Problem details:
Could you write out, word for word, each line from the one containing "Simulated; not a measurement." to the last line of the data below, both included and nothing more?
===== Given information
"HSE06": 0.69}, "what_explains_them_in_r²SCAN+rVV10": {"volume_per_cation_site_A3": 33.75, "density_g_per_cm3": 6.013, "by_element": {"La": {"coordination": 7.7, "bond_A": 2.444, "bader_charge_e": 2.16, "mean_born_charge_e": 4.24, "shift_against_O_pm_per_MV_per_cm": 1.94}, "Zr": {"coordination": 6.6, "bond_A": 2.149, "bader_charge_e": 2.69, "mean_born_charge_e": 5.4, "shift_against_O_pm_per_MV_per_cm": 2.21}, "Al": {"coordination": 4.0, "bond_A": 1.818, "bader_charge_e": 2.58, "mean_born_charge_e": 3.19, "shift_against_O_pm_per_MV_per_cm": 0.58}, "O": {"coordination": 3.2, "bond_A": 2.138, "bader_charge_e": -1.36, "mean_born_charge_e": -2.69}}, "largest_shear_stress_that_the_held_shape_leaves_GPa": 0.5, "anions'_mean_tetragonal_shift_along_a_b_c_A": [0.26, 0.06, 0.01], "vacancies'_and_guest_anions'_sites": [{"what": "anion vacancy", "bonded_sites": ["Zr", "Zr", "Zr", "Zr"], "nearest_dopant_A": 4.3}], "effective_polar_frequency_per_cm": 219, "ions'_part_of_the_permittivity_33": {"linear": 54.2, "between fields of ±1 MV/cm": 53.2}}}, "monoclinic (P2₁/c)": {"mean_static_permittivity": {"r²SCAN+rVV10": 20.3, "r²SCAN": 20.8, "PBEsol": 21.2, "LDA": 19.9, "HSE06": 20.1}, "static_permittivity's_principal_values": {"r²SCAN+rVV10": [17.1, 21.6, 22.4], "r²SCAN": [17.5, 21.9, 22.9], "PBEsol": [17.8, 22.3, 23.4], "LDA": [16.8, 21.0, 22.1], "HSE06": [17.3, 21.0, 21.9]}, "mean_optical_permittivity": {"r²SCAN+rVV10": 4.82, "r²SCAN": 4.79, "PBEsol": 5.23, "LDA": 5.23, "HSE06": 4.46}, "Hill_bulk_and_shear_moduli_GPa": {"r²SCAN+rVV10": [176, 85]}, "gap_eV": {"r²SCAN+rVV10": 3.8, "r²SCAN": 3.86, "PBEsol": 3.36, "LDA": 3.31, "HSE06": 4.99}, "lattice_constants_A": {"r²SCAN+rVV10": [5.317, 5.137, 5.209], "r²SCAN": [5.345, 5.157, 5.209], "PBEsol": [5.31, 5.133, 5.197], "LDA": [5.255, 5.09, 5.167], "HSE06": [5.334, 5.151, 5.187]}, "what_explains_them_in_r²SCAN+rVV10": {"angles_deg": [90.0, 90.0, 98.8], "volume_per_cation_site_A3": 35.16, "density_g_per_cm3": 5.772, "by_element": {"La": {"coordination": 5.9, "bond_A": 2.368, "bader_charge_e": 2.13, "mean_born_charge_e": 4.36, "shift_against_O_pm_per_MV_per_cm": 0.79}, "Zr": {"coordination": 6.6, "bond_A": 2.137, "bader_charge_e": 2.68, "mean_born_charge_e": 5.26, "shift_against_O_pm_per_MV_per_cm": 0.6}, "Al": {"coordination": 5.5, "bond_A": 1.963, "bader_charge_e": 2.6, "mean_born_charge_e": 3.52, "shift_against_O_pm_per_MV_per_cm": 1.07}, "O": {"coordination": 3.4, "bond_A": 2.135, "bader_charge_e": -1.35, "mean_born_charge_e": -2.63}}, "largest_shear_stress_that_the_held_shape_leaves_GPa": 1.2, "vacancies'_and_guest_anions'_sites": [{"what": "anion vacancy", "bonded_sites": ["La", "Zr", "Zr"], "nearest_dopant_A": 2.1}], "effective_polar_frequency_per_cm": 337, "ions'_part_of_the_permittivity_33": {"linear": 16.6, "between fields of ±1 MV/cm": 16.6}}}}, "changes": {"from": "ZrO2, stress-free", "the polar phase's mean static permittivity": {"r²SCAN+rVV10": 0.2, "r²SCAN": 0.3, "PBEsol": 0.1, "LDA": 0.3, "HSE06": 0.4, "methods_agree_on_the_sign": "too close to tell"}, "the polar phase's e33, in C/m²": {"r²SCAN+rVV10": -0.15, "r²SCAN": -0.05, "PBEsol": -0.11, "LDA": -0.25, "HSE06": -0.02, "methods_agree_on_the_sign": "yes"}, "the polar phase's d33 with its plane clamped, in pm/V": {"r²SCAN+rVV10": -1.03, "r²SCAN": -0.59, "PBEsol": -0.85, "LDA": -1.5, "HSE06": -0.42, "methods_agree_on_the_sign": "yes"}, "the tetragonal phase's mean static permittivity": {"r²SCAN+rVV10": -5.2, "r²SCAN": -13.3, "PBEsol": -4.7, "LDA": -5.5, "HSE06": -13.7, "methods_agree_on_the_sign": "yes"}, "the monoclinic phase's mean static permittivity": {"r²SCAN+rVV10": 0.5, "r²SCAN": 0.7, "PBEsol": 0.6, "LDA": 0.4, "HSE06": 0.9, "methods_agree_on_the_sign": "yes"}}, "r²SCAN+rVV10_structure_of_the_polar_phase": {"cell_A": [[10.539, 0.0, 0.0], [0.0, 10.094, 0.0], [0.0, 0.0, 10.199]], "fractional_positions": {"La": "0.9958 0.0119 0.9956", "Zr": "0.9819 0.9900 0.5029; 0.0094 0.7507 0.7518; 0.0127 0.7555 0.2486; 0.9784 0.4794 0.9950; 0.9826 0.4928 0.5078; 0.0139 0.2599 0.7454; 0.0104 0.2668 0.2736; 0.7647 0.9873 0.7453; 0.7627 0.9909 0.2481; 0.7376 0.7532 0.9981; 0.7321 0.7631 0.4962; 0.7657 0.4903 0.2546; 0.7305 0.2594 0.0021; 0.7298 0.2618 0.5096; 0.4844 0.9863 0.9991; 0.4813 0.9908 0.5026; 0.5187 0.7519 0.7491; 0.5153 0.7582 0.2496; 0.4912 0.4903 0.0006; 0.4839 0.4920 0.5024; 0.5203 0.2610 0.7532; 0.5164 0.2569 0.2542; 0.2638 0.9840 0.7549; 0.2633 0.9874 0.2544; 0.2333 0.7508 0.0002; 0.2320 0.7589 0.5010; 0.2661 0.4913 0.7487; 0.2657 0.4911 0.2485; 0.2522 0.2633 0.9915; 0.2370 0.2571 0.4981", "Al": "0.7667 0.5154 0.7167", "O": "0.8648 0.8500 0.8703; 0.8793 0.8489 0.6214; 0.8657 0.8582 0.3745; 0.8770 0.8423 0.1263; 0.9205 0.5703 0.8113; 0.8125 0.5921 0.5619; 0.9334 0.5865 0.3227; 0.8138 0.5795 0.0664; 0.8944 0.3087 0.8990; 0.8729 0.3662 0.6412; 0.8669 0.3545 0.3883; 0.8832 0.3520 0.1384; 0.9370 0.0767 0.7732; 0.8086 0.0850 0.5529; 0.9399 0.0846 0.2996; 0.8031 0.0895 0.0705; 0.6152 0.8880 0.8744; 0.6296 0.8964 0.6223; 0.6130 0.8960 0.3734; 0.6326 0.8914 0.1231; 0.6837 0.6488 0.8051; 0.5618 0.6651 0.5610; 0.6838 0.6618 0.3144; 0.5655 0.6603 0.0664; 0.6161 0.3851 0.8838; 0.6352 0.4072 0.6362; 0.6175 0.3947 0.3814; 0.6330 0.3932 0.1319; 0.6823 0.1541 0.8192; 0.5627 0.1643 0.5711; 0.6834 0.1620 0.3203; 0.5558 0.1570 0.0727; 0.3668 0.8515 0.8765; 0.3803 0.8553 0.6275; 0.3662 0.8536 0.3777; 0.3845 0.8561 0.1259; 0.4312 0.5893 0.8203; 0.3145 0.5896 0.5687; 0.4323 0.5867 0.3152; 0.3140 0.5809 0.0672; 0.3725 0.3571 0.8709; 0.3843 0.3544 0.6240; 0.3660 0.3557 0.3734; 0.3870 0.3545 0.1239; 0.4245 0.0946 0.8269; 0.3110 0.0894 0.5754; 0.4293 0.0902 0.3245; 0.2930 0.0854 0.0713; 0.1219 0.8780 0.8707; 0.1283 0.8948 0.6257; 0.1141 0.8927 0.3770; 0.1390 0.8782 0.1309; 0.1763 0.6516 0.8193; 0.0648 0.6595 0.5712; 0.1848 0.6583 0.3206; 0.0680 0.6418 0.0733; 0.1272 0.3941 0.8743; 0.1332 0.3907 0.6253; 0.1189 0.4021 0.3782; 0.1272 0.3524 0.1224; 0.1663 0.1463 0.8409; 0.0583 0.1703 0.5502; 0.1815 0.1597 0.3169"}}, "notes_on_the_results": {"doubts": ["In r²SCAN and HSE06 the tetragonal cell has distorted with the cell's own period, and only 69 to 76% of the Hf and Zr that could have eight bonds keep them. That can halve its permittivity."]}, "run_times": ["one phase's search with PET-MAD, and its r²SCAN+rVV10 relaxations in our DFT code, 6 runs (95 atoms): 732 to 2,299 s each on 8 vCPUs (AMD EPYC).", "r²SCAN+rVV10 relaxations and responses to fields and strains, for 3 phases, in our DFT code (95 atoms): 3,181 s on 16 vCPUs (AMD EPYC).", "the phases relaxed again in r²SCAN, in our DFT code, with steps from PET-MAD (95 atoms): 258 s on 8 vCPUs (AMD EPYC).", "r²SCAN relaxations and responses to fields and strains, for 3 phases, in our DFT code (95 atoms): 1,801 s on 16 vCPUs (AMD EPYC).", "the phases relaxed again in PBEsol, in our DFT code, with steps from PET-MAD (95 atoms): 153 s on 8 vCPUs (AMD EPYC).", "PBEsol relaxations and responses to fields and strains, for 3 phases, in our DFT code (95 atoms): 1,171 s on 16 vCPUs (AMD EPYC).", "the phases relaxed again in LDA, in our DFT code, with steps from PET-MAD (95 atoms): 209 s on 8 vCPUs (AMD EPYC).", "LDA relaxations and responses to fields and strains, for 3 phases, in our DFT code (95 atoms): 856 s on 16 vCPUs (AMD EPYC).", "HSE06 relaxations and responses to fields and strains, for 3 phases, in our DFT code (95 atoms): 341 s on one H200."]}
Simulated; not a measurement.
{"material": "amorphous Tm₀.₈Si₀.₂O₁.₃₇N₀.₁₅ on 4H-SiC", "family": "amorphous insulators on GaN and silicon carbide", "design": {"channel": "4H-SiC", "host": "Tm", "guest": "Si", "share": 0.2, "nitrogen": 0.1}, "what": "one periodic stack of amorphous Tm₀.₈Si₀.₂O₁.₃₇N₀.₁₅ and 4H-SiC(0001), with two interfaces", "formula": "Tm31C120H24N7O64Si128", "method": "Quenched from the melt with the learned potential PET-MAD, and partly relaxed in r²SCAN (our DFT code) with the channel's inner planes held. The barriers use this stack's line-up, HSE06 edges for the channel, and dielectric-dependent PBE0 edges for the vibrating glass. The channel is two mirrored halves, whose backs are capped with hydrogen and face each other across a gap.", "check_against_measurements": {"summary": "Barriers for holes were compared with 18 photoemission values from three groups, mostly of simple oxides on GaN. A change of insulator within one group's values was 0.63 eV off, against 1.03 eV for predicting no change, but among the metal oxides alone it was hardly better than predicting no change. Barriers for electrons failed the same check (1.6 eV off, no better than no change), and oxynitrides, the interface's own dipole and the other properties are unchecked.", "properties": {"barrier for holes": {"bar": "missed, with an error in a change of 0.63 eV, where 0.5 was allowed and predicting no change gives 1.03", "least_change_taken_as_resolved": "0.65 eV"}}, "failed": {"barrier for electrons": "an error in a change of 1.63 eV, against a bar of 0.50 and 1.60 for predicting no change"}}, "known_limit": "Against 12 measured cases on GaN and SiC, ten of this method's conduction edges were within about 0.8 eV, as often high as low. MgO's was about 3 eV too low, and that of an oxide of Al and Ti 1.5 eV too high. So a change in the barrier for electrons between insulators was no better than predicting none. Where our DFT code holds a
==========
Result:
Simulated; not a measurement.
{"material": "amorphous Tm₀.₈Si₀.₂O₁.₃₇N₀.₁₅ on 4H-SiC", "family": "amorphous insulators on GaN and silicon carbide", "design": {"channel": "4H-SiC", "host": "Tm", "guest": "Si", "share": 0.2, "nitrogen": 0.1}, "what": "one periodic stack of amorphous Tm₀.₈Si₀.₂O₁.₃₇N₀.₁₅ and 4H-SiC(0001), with two interfaces", "formula": "Tm31C120H24N7O64Si128", "method": "Quenched from the melt with the learned potential PET-MAD, and partly relaxed in r²SCAN (our DFT code) with the channel's inner planes held. The barriers use this stack's line-up, HSE06 edges for the channel, and dielectric-dependent PBE0 edges for the vibrating glass. The channel is two mirrored halves, whose backs are capped with hydrogen and face each other across a gap.", "check_against_measurements": {"summary": "Barriers for holes were compared with 18 photoemission values from three groups, mostly of simple oxides on GaN. A change of insulator within one group's values was 0.63 eV off, against 1.03 eV for predicting no change, but among the metal oxides alone it was hardly better than predicting no change. Barriers for electrons failed the same check (1.6 eV off, no better than no change), and oxynitrides, the interface's own dipole and the other properties are unchecked.", "properties": {"barrier for holes": {"bar": "missed, with an error in a change of 0.63 eV, where 0.5 was allowed and predicting no change gives 1.03", "least_change_taken_as_resolved": "0.65 eV"}}, "failed": {"barrier for electrons": "an error in a change of 1.63 eV, against a bar of 0.50 and 1.60 for predicting no change"}}, "known_limit": "Against 12 measured cases on GaN and SiC, ten of this method's conduction edges were within about 0.8 eV, as often high as low. MgO's was about 3 eV too low, and that of an oxide of Al and Ti 1.5 eV too high. So a change in the barrier for electrons between insulators was no better than predicting none. Where our DFT code holds a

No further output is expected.